A simple yet powerful tool to turn traditional container/OS images into unprivileged sandboxes.
Apache License 2.0
626 stars 94 forks source link

99-mellanox.sh script broken when there is no "/sys/class/infiniband_cm" #118

Open jasonguy opened 2 years ago

jasonguy commented 2 years ago

The script 99-mellanox.sh breaks on hosts with newer linux-rdma package. It looks like this commit in the linux kernel removed all references to the /sys/class/infiniband_cm/ directory represented by the cm_class symbol.

flx42 commented 2 years ago

Which version of enroot are you using? This should have been fixed by https://github.com/NVIDIA/enroot/commit/d80b3f6749bd796d05c136bb30788e7acd63afd6

jasonguy commented 2 years ago

Looks like the user (not me) was following “Running with Pyxis/Enroot” in NVIDIA HPC-Benchmarks page. Command executed on the DGX was: root@p-dgx-a100-009:/home/secure# srun -N 1 --ntasks-per-node=8 --cpu-bind=none --mpi=none --container-image="/home/secure/hpl-baai-21.4.sqsh" hpl.sh --xhpl-ai --config dgx-a100 --dat /workspace/hpl-ai-linux-x86_64/sample-dat/HPL-dgx-a100-1N.dat

flx42 commented 2 years ago

Right, but this doesn't tell me which enroot version it is.

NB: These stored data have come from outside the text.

Relaxed point defects in TiSi2O6 (C2/c)

Each is one defect in a periodic cell, named by the atoms that it adds and removes. Nearby atoms may have rearranged, and its site needn't be the most stable one. Unless it was free, the lattice is the bulk crystal's, which may come from another functional.

One O vacancy (O47Si16Ti8, charge +2), loosely relaxed in r2SCAN:
71
Lattice="-9.614 0 -0.0043 -1.8128 8.7321 4.9932 1.8128 8.7321 -4.9932" pbc="T T T"
O -4.453 8.531 -4.732
O -6.897 9.366 -4.432
O 0.064 6.614 -3.751
Ti 1.206 7.988 -3.792
Si -1.53 9.446 -3.789
Si -5.366 9.457 -3.787
O -4.798 10.95 -3.703
O -6.674 6.825 -3.476
O 0.034 9.36 -3.201
O -2.422 8.612 -2.746
O -0.51 4.584 -2.251
O -5.396 8.812 -2.3
O -0.503 13.047 -2.234
Si -6.368 7.584 -1.948
O -2.957 3.764 -1.802
O -7.881 8.174 -1.827
O -3.03 12.437 -1.828
Si -7.095 3.617 -1.335
O -2.913 6.48 -1.33
Si -2.394 8.014 -1.256
Ti -4.331 13.968 -1.272
O -0.711 2.209 -1.209
Si -1.401 3.697 -1.243
Ti -4.265 5.305 -1.164
O -7.912 10.999 -1.216
Si -1.501 12.278 -1.223
Si -7.276 12.494 -1.198
O -5.712 15.164 -1.192
Ti -9.14 9.692 -1.118
O -1.027 10.733 -1.096
O -5.732 6.492 -0.987
O -5.6 3.765 -0.699
O -0.86 8.09 -0.65
O -5.734 12.502 -0.606
O -3.38 8.835 -0.284
O -8.151 4.106 -0.224
O -8.129 13.486 -0.215
O -1.445 12.932 0.248
O -1.388 4.267 0.255
O -3.879 4.939 0.717
O -3.916 13.691 0.661
O -8.834 9.422 0.795
O -8.67 6.476 0.949
O -3.841 2.236 1.085
O -3.963 10.952 1.139
Ti -5.23 3.417 1.241
Si -8.121 4.956 1.175
Ti -10.028 7.652 1.198
Si -3.387 9.438 1.196
Si -2.371 13.823 1.221
Si -2.341 5.021 1.318
Ti -5.293 12.182 1.292
Si -8.034 13.963 1.31
O -1.827 6.554 1.465
O -6.875 11.192 1.548
O -6.589 4.894 1.786
O -1.846 9.282 1.809
O -6.515 13.811 1.888
Si -7.958 10.101 2.005
O -4.336 8.592 2.19
O -9.081 4.279 2.279
O -9.049 13.181 2.289
O -7.23 8.899 2.797
W -3.09 7.101 8.235
W 4.635 7.647 8.235
W -0.579 8.193 8.235
W 7.145 8.739 8.235
W 1.931 9.285 8.235
W -3.283 9.832 8.235
W 4.441 10.378 8.235
W -0.772 10.924 8.235
W 11.599 0.824 10.423
W 8.662 5.191 10.437
W -1.729 6.27 10.432
W 5.972 6.802 10.449
W 5.774 9.577 10.438
W 3.87 0.271 10.511
W 6.399 1.36 10.501
W 1.158 1.88 10.476
W 8.9 2.461 10.524
W 3.66 3.013 10.464
W -1.534 3.536 10.49
W 6.185 4.091 10.467
W 0.967 4.647 10.469
W 3.467 5.741 10.506
W 0.758 7.379 10.452
W 8.517 7.923 10.464
W 3.261 8.445 10.511
W -1.925 9.025 10.483
W 0.577 10.113 10.461
W -4.615 10.646 10.497
W 3.083 11.2 10.481
W 5.031 2.244 12.603
W -0.211 2.711 12.627
W 2.274 3.803 12.609
W 10.051 4.518 12.614
W 7.294 5.947 12.592
W -3.117 7.104 12.643
W -0.584 8.171 12.552
W 7.056 8.65 12.572
W 4.478 10.417 12.56
W 7.725 0.568 12.671
W 2.499 1.111 12.737
W 10.301 1.541 12.743
W 4.8 4.923 12.72
W -0.366 5.511 12.663
W 4.692 7.623 12.698
W 1.898 9.245 12.721
W 6.896 11.417 12.745
W 7.609 3.318 12.816
W 2.033 6.509 12.763
W -3.204 9.782 12.801
W -0.787 10.93 12.792
O 8.809 1.71 14.133
O 4.189 9.094 14.131
O -4.307 11.144 14.065
O 11.353 2.604 14.265
O 4.176 6.408 14.283
O -3.815 8.312 14.268
C 10.791 3.851 14.594
C 7.764 8.331 14.622
C 9.354 3.971 14.674
C 2.211 7.843 14.683
C 2.879 9.147 14.694
C 7.005 9.559 14.677
Cl 6.561 0.042 14.812
Cl 2.172 2.486 14.795
C 8.368 2.892 14.832
Cl 5.184 3.443 14.815
C 2.84 6.503 14.787
C -5.547 10.966 14.776
Mo 4.347 1.113 14.871
F -0.186 5.142 14.993
F 7.271 6.007 14.955
Cl -1.933 10.114 15.043
H 6.041 9.389 15.138
H 9.059 4.853 15.224
H 1.294 7.856 15.267
C -1.347 4.615 15.606
C 7.422 7.262 15.612
F 3.355 11.136 15.905
C 3.012 9.839 16.032
F -1.988 5.673 16.089
C 0.358 0.091 16.173
F -0.039 1.364 16.219
C 2.754 5.939 16.194
F 6.28 7.451 16.24
C 8.143 2.703 16.327
F 3.02 4.636 16.293
F 8.389 7.048 16.498
F -0.897 3.881 16.607
F 7.331 1.732 16.715
F 1.54 6.146 16.728
F 1.887 9.764 16.749
F 1.545 0.007 16.795
F 7.664 3.858 16.83
F 3.993 9.265 16.757
F 9.335 2.469 16.929
F 6.417 10.859 16.893
F 3.65 6.57 16.977
Cl 4.363 1.296 17.224

A slab (C10Cl5F12H2MoO4W84, net moment 0.5 μB), relaxed in r2SCAN+rVV10 with the first 42 atoms held:
118
Lattice="12.9382 0 0 -5.9863 11.47 0 0 0 25" pbc="T T F"
W 3.862 0.273 6
W 11.586 0.819 6
W 6.373 1.365 6
W 1.159 1.912 6
W 8.883 2.458 6
W 3.669 3.004 6
W -1.545 3.55 6
W 6.179 4.096 6
W 0.965 4.643 6
W 8.69 5.189 6
W 3.476 5.735 6
W -1.738 6.281 6
W 5.986 6.827 6
W 0.772 7.374 6
W 8.497 7.92 6
W 3.283 8.466 6
W -1.931 9.012 6
W 5.793 9.558 6
W 0.579 10.104 6
W -4.635 10.651 6
W 3.09 11.197 6
W 0 0 8.235
W 7.724 0.546 8.235
W 2.51 1.092 8.235
W 10.235 1.639 8.235
W 5.021 2.185 8.235
W -0.193 2.731 8.235
W 7.531 3.277 8.235
W 2.317 3.823 8.235
W 10.042 4.37 8.235
W 4.828 4.916 8.235
W -0.386 5.462 8.235
W 7.338 6.008 8.235
W 2.124 6.554 8.235
W -3.09 7.101 8.235
W 4.635 7.647 8.235
W -0.579 8.193 8.235
W 7.145 8.739 8.235
W 1.931 9.285 8.235
W -3.283 9.832 8.235
W 4.441 10.378 8.235
W -0.772 10.924 8.235
W 11.582 0.823 10.428
W 0.746 7.389 10.429
W 5.77 9.557 10.443
W 3.869 0.288 10.509
W 6.374 1.379 10.491
W 1.156 1.902 10.483
W 8.892 2.448 10.467
W 3.667 3.011 10.5
W -1.543 3.545 10.468
W 6.16 4.082 10.474
W 0.967 4.632 10.468
W 8.7 5.192 10.476
W 3.469 5.729 10.509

You need to run:

$ enroot version
3.3.0
jasonguy commented 2 years ago

Looks like the answer is in the error log...

slurmstepd: error: pyxis: enroot-mount: failed to mount: /sys/class/infiniband_cm/abi_version at /root/.local/share/enroot/pyxis_19.0/sys/class/infiniband_cm/abi_version: No such file or directory slurmstepd: error: pyxis: [ERROR] /usr/local/etc/enroot/hooks.d/99-mellanox.sh exited with return code 1

flx42 commented 2 years ago

No, this is just the Slurm job ID.